Need to get this out:

XH and I had a post-D mediation session regarding some minor parenting time/custody issues with DD8. We already had one prior mediation session a few weeks ago that went well.

XH had proposed some changes that would impact my time with DD. I was already on edge due to stress at work and overall malaise about how my life has turned out.

So I ended up losing it during the session. I mean, full-on tears with snorting ( ). They were tears of frustration. Every time I think things are settled between XH and I, he throws a wrench into the situation. Then I have to deal with the fallout and anxiousness that it causes DD8.

I think both XH and the mediator were taken aback.
After I composed myself, we were able to resolve issues so that we don't have to go back for another session.

I just had so much pent up anger and hurt and frustration that has never come out in front of XH since probably the D (which was 4 years ago).

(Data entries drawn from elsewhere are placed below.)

{"compound": "orthorhombic Ba₂PtAu₂", "space_group": "#63", "method": "DFT-r2SCAN", "cell volume per atom [Å^3/atom]": 30}
{"compound": "CrB-type ThRh", "method": "r2SCAN, from the Fermi surface", "average plasma frequency [eV]": 5.42}
{"compound": "monoclinic La₂Nb₂C₃", "space_group": "#11", "method": "DFT-r2SCAN", "formation energy per atom [eV per atom]": -0.4}
{"compound": "Ba2CaZn2", "space_group": "I4/mmm", "method": "DFT-r2SCAN", "calculated density [g/cm3]": 4.21, "cohesion energy [eV per atom]": 1.97, "DOS(EF) [per eV per atom]": 0.88}
{"compound": "Sc8Zr4Co2RuSnGe2", "space_group": "Immm", "method": "DFT-r2SCAN", "calculated density [g/cm3]": 5.44, "cohesion energy [eV per atom]": 5.02, "DOS(EF) [per eV per atom]": 0.553}
{"compound": "monoclinic Ta₅AlC₆", "space_group": "#12", "method": "DFT-r2SCAN", "incompressibility [GPa]": 318}
{"compound": "trigonal CoNiSb₂", "space_group": "#164", "method": "DFT-r2SCAN", "remark": "the magnetic order is undecided", "magnetic moment per atom [μB per atom]": 0.0}
{"compound": "tetragonal Na₅Sr₅Sm₆SbS₁₅", "space_group": "#119", "method": "r2SCAN+rVV10", "formation energy per atom [eV per atom]": -2.1}
{"compound": "AgBiS2", "space_group": "R-3m", "method": "DD-RSH-CAM with spin-orbit coupling", "computed Eg^dir − Eg (DD-RSH-CAM) [eV]": 0.62}
{"compound": "TaNiB2", "space_group": "Cmcm", "system": "(150) surface, no spin", "method": "DFT-PBEsol", "surface energy γ [J m-2]": 2.9}
{"compound": "Sr15W8PoO40", "space_group": "P1", "method": "DFT-r2SCAN", "calculated density [g/cm3]": 6.74, "formation energy with respect to competing phases [meV atom⁻¹]": 48, "cohesion energy [eV per atom]": 6.07}
{"compound": "trigonal Y₂ScN₃", "space_group": "#164", "method": "DFT-r2SCAN", "formation energy per atom [eV per atom]": -2.0}
{"compound": "cubic Ba₄Ag₃Si₂₀", "space_group": "#218", "system": "(100)-oriented surface", "method": "DFT-r2SCAN", "surface energy γ [J m-2]": 0.9}
{"compound": "triclinic La₃ThW₆O₂₄", "space_group": "#1", "system": "non-spin-polarized", "method": "DFT-HSE06", "computed electronic band gap [eV]": 2.2}
{"compound": "cubic Ti₂₆IrN₂₇", "space_group": "#225", "system": "non-spin-polarized", "method": "DFT-r2SCAN", "formation energy per atom [eV per atom]": -1.8}
{"compound": "tetragonal LiAgCu₂I₄", "space_group": "#121", "method": "DFT-r2SCAN", "incompressibility [GPa]": 29}
{"compound": "monoclinic Ra₂B₂O₅", "space_group": "#14", "method": "DFT-r2SCAN", "magnetic moment per atom [μB per atom]": 0.0}
{"compound": "tetragonal Pt₃Ga₂Si₄", "space_group": "#127", "method": "DFT-r2SCAN", "cell volume per atom [Å^3/atom]": 16}
{"compound": "Cs2InAsTe", "space_group": "Pmna", "method": "r2SCAN+rVV10", "magnetic moment per atom [μB per atom]": 0.0}
{"compound": "trigonal Zn₂In₂S₅", "space_group": "#164", "method": "r2SCAN+rVV10", "calculated density [g/cm3]": 4.31, "formation energy with respect to competing phases [meV atom⁻¹]": 144, "cohesion energy [eV per atom]": 3.40, "DOS(EF) [per eV per atom]": 0.10}
{"compound": "trigonal InGa₃Sb₃As", "space_group": "#156", "method": "the study of doping limits (r2SCAN+rVV10, against HSE06's band edges)", "CBM energy minus n-type Fermi-level pinning energy [eV]": -0.45, "p-type doping limit above the VBM [eV]": -0.93}
{"compound": "monoclinic Pt₈AlGe₇", "space_group": "#6", "system": "(011)-oriented surface, slab: large", "method": "RPBE", "energy of oxygen adsorption with the revised Perdew–Burke–Ernzerhof (RPBE) functional [eV]": 0.41, "RPBE Ead(CO) [eV]": -0.56, "difference in adsorption energy (O minus CO) calculated with the RPBE functional [eV]": 0.97}
{"compound": "Sn4B2O11", "space_group": "Pnc2", "method": "DFT-r2SCAN", "cell volume per atom [Å^3/atom]": 12}
{"compound": "tetragonal NaCu₄Cd₇", "space_group": "#127", "system": "(201)-oriented surface", "method": "DFT-PBEsol", "WF [eV]": 3.7}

DFT results

orthorhombic PtPd2B (Pnma) (slab: large) was studied in r²SCAN (remark: +0.91 eV on another face), where its adsorption energy of H less that of S by r2SCAN equals 0.56 eV.
Within r²SCAN, rhombohedral Ga4PtPd3 (R3) (slab: large) is found to have an adsorption energy of H less that of S by r2SCAN of 0.86 eV.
Computed values

formula	symmetry	case	method	result
Fe8S4TeSe3	I4mm	-	r2SCAN+D3(BJ)	electronic density of states near the Fermi level (within about 0.4 eV) 0.646 states/eV per atom; ΔE_mix vs. P4mm Fe2SSe and P4mm Fe2STe 1.629 meV/atom
gold nickel telluride AuNi5Te8	I-4m2	-	DFT-HSE06	electronic density of states near the Fermi level (within about 0.4 eV) 0.475 states/eV per atom
Mg3VRh4	P4/mmm	neutral Mg vacancy (8-fold site), 32-atom cell	DFT-r2SCAN	electronic density of states near the Fermi level (within about 0.4 eV) 0.739 states/eV per atom; spin polarisation in the vicinity of the Fermi level 23.51 %; net μ_spin per cell 2.166 μB; largest on-site spin moment 0.614 μB
Nb5WC3N3	P3m1	neutral N vacancy (site 1 of 3), 48-atom cell	DFT-PBEsol	electronic density of states near the Fermi level (within about 0.4 eV) 0.372 states/eV per atom
BaCa2LaAg4 intermetallic	R-3m	neutral La on the Ag site (LaAg) (next to 6 Ag, 3 Ba, 4 Ca and 1 La), 32-atom supercell	DFT-HSE06	electronic density of states near the Fermi level (within about 0.4 eV) 0.604 states/eV per atom
Hf3NbMn8 intermetallic	P3m1	Ti substitutional on Hf (TiHf) (next to 1 Hf, 12 Mn and 3 Nb), 1-in-9 replacement	DFT-PBEsol	electronic density of states near the Fermi level (within about 0.4 eV) 1.335 states/eV per atom; spin polarisation in the vicinity of the Fermi level 5.39 %; largest on-site spin moment 0.526 μB
VNi intermetallic	P4/nmm	Au substitutional on Ni (Au_Ni), 1-in-16 replacement	AM05	electronic density of states near the Fermi level (within about 0.4 eV) 0.992 states/eV per atom
Ba2Au4ZnGa3 intermetallic	C222	-	r2SCAN+rVV10	electronic density of states near the Fermi level (within about 0.4 eV) 0.500 states/eV per atom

Simulation summary

Task: estimate the CCSD(T)//ωB97X-D3(BJ) result for the Br-loss channel forming SeBr₂⁻ in DEA to gaseous SeBr₃ (remark: not checked against measurements).
Answer: thermodynamic threshold energy at 0 K -1.87 eV

Task: estimate the r2SCAN-D4/SMD//B3LYP-D4 result for the aqueous cleavage of the Si-Cl bond of Si(OSiH3)(OH)2-Cl (a cluster model of SiO2 with leftover Cl) by acid hydrolysis with H3O⁺ (3 further explicit waters, etchant at 1 mol/L, associative path) (remark: this method missed its lab check; probably too high, as the hydronium must stay beside the bond).
Answer: Gibbs free energy of the reactant complex relative to the separated reactants at 25 °C 26.0 kJ mol⁻¹, Gibbs free energy of the first transition state (Si-O bond formation) relative to the separated reactants at 25 °C 60.8 kJ mol⁻¹, ΔG of the adduct intermediate with respect to the separate reactants at 25 °C 55.7 kJ mol⁻¹, Gibbs free energy of TS2 (Si–Cl bond cleavage with H transfer) relative to the separated reactants at 25 °C 53.8 kJ mol⁻¹ and ΔG of the product complex vs. separated reactants (25 °C) 21.6 kJ mol⁻¹

Task: estimate the ωB97X-D3(BJ) result for gaseous TiF4(NMe3) (name: tetrafluoro(trimethylamine)titanium).
Answer: net atomic charge of titanium in the Hirshfeld scheme 0.68 e, charge on each fluorine atom by Hirshfeld partitioning -0.23 e and Hirshfeld charge on the trimethylamine ligand 0.26 e

Q: What does LDA on r2SCAN geometries give for the antiphase boundary on (110) in BAs (F-43m) (after sliding sideways from the ideal structure, with 10×10²⁰ free electrons per cm³) (remark: not checked against measurements)?
A: The fault energy per unit area is 225 mJ/m².

Q: What does harmonic transition-state theory on r2SCAN+rVV10//rev-vdW-DF2 give for BH₂Cl* → BH₂* + Cl* on Co(0001) (remark: the same calculation in rev-vdW-DF2 missed its lab check on barriers)?
A: The 200 °C forward rate constant, log10(k/s⁻¹) is 10.6, the 300 °C forward rate constant, log10(k/s⁻¹) is 11.1, the 400 °C forward rate constant, log10(k/s⁻¹) is 11.4, the 300 °C reverse rate constant per site at unit coverages, log10(k/s⁻¹) is 8.0 and the log₁₀ of the surface reaction probability per collision from the gas phase at 300 °C is 0.0.

Q: What does transition-state theory on ωB97M-V//r2SCAN+rVV10 with a CCSD(T) cluster correction give for the reaction Ge-H* + SiCl4 → Ge-SiCl3* + HCl (ligand exchange on a hydrogen-ended surface) on Ge(100)-(2×1), with one H on each dimer atom (1.28 nm² cell) (remark: not checked against measurements)?
A: The log10(k/s⁻¹) from the adsorbed state at 300 °C is -5.0 and the log10(k/s⁻¹) from the adsorbed state at 400 °C is -2.3.

Task: estimate the r2SCAN+rVV10 result for the reaction C6H6N* + H* → aniline at a full inhibitor layer of aniline (bound by aniline + OH* → C6H6N* + H2O; 4.2 per nm²) on amorphous HfO2 with 6.7 OH per nm² (1.19 nm² cell) (remark: this method missed its lab check on layers' densities and losses; a higher saddle may lie on the way; an unconfirmed saddle; one patch of a glass that a learned potential made).
Answer: activation energy 0.67 eV

Task: estimate the DD-RSH-CAM result for O substituting for C in 4H-silicon carbide (on the 2b site with 4 Si neighbours at a mean 1.88 Å).
Answer: r_min(O–Si), charge state q = +2 1.98 Å, O off-site displacement, q = +2 0.01 Å, r_min(O–Si), charge state q = +1 1.83 Å, O off-site displacement, q = +1 0.38 Å, r_min(O–Si), charge state q = 0 1.75 Å and O off-site displacement, q = 0 0.70 Å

XH and I ended up speaking after the session. I stupidly revealed some emotion yet again. In the midst of my weakness I also revealed some minor strategic information that would affect child support. I'm so fucking disappointed in myself.

What a craptastic morning.

IWantDoOver posted 4/29/2014 11:20 AM

((((hugs))))

You know what? It's fixin' to storm hard. Thunder. Lightning. I have no idea what the flood of rain (tears) will wash away, but when it's over ...

I stand up straight, clean up debris, and keep moving forward.

Sorry about the craptastic morning. All you can do is keep moving forward.

getnbtr1 posted 4/29/2014 13:54 PM

That must have been so hard for you. I'm so so sorry you went through that. Its hard to keep your guard up constantly. Go easy on yourself please.

Jrazz posted 4/29/2014 14:01 PM

(((FirstLoveGone)))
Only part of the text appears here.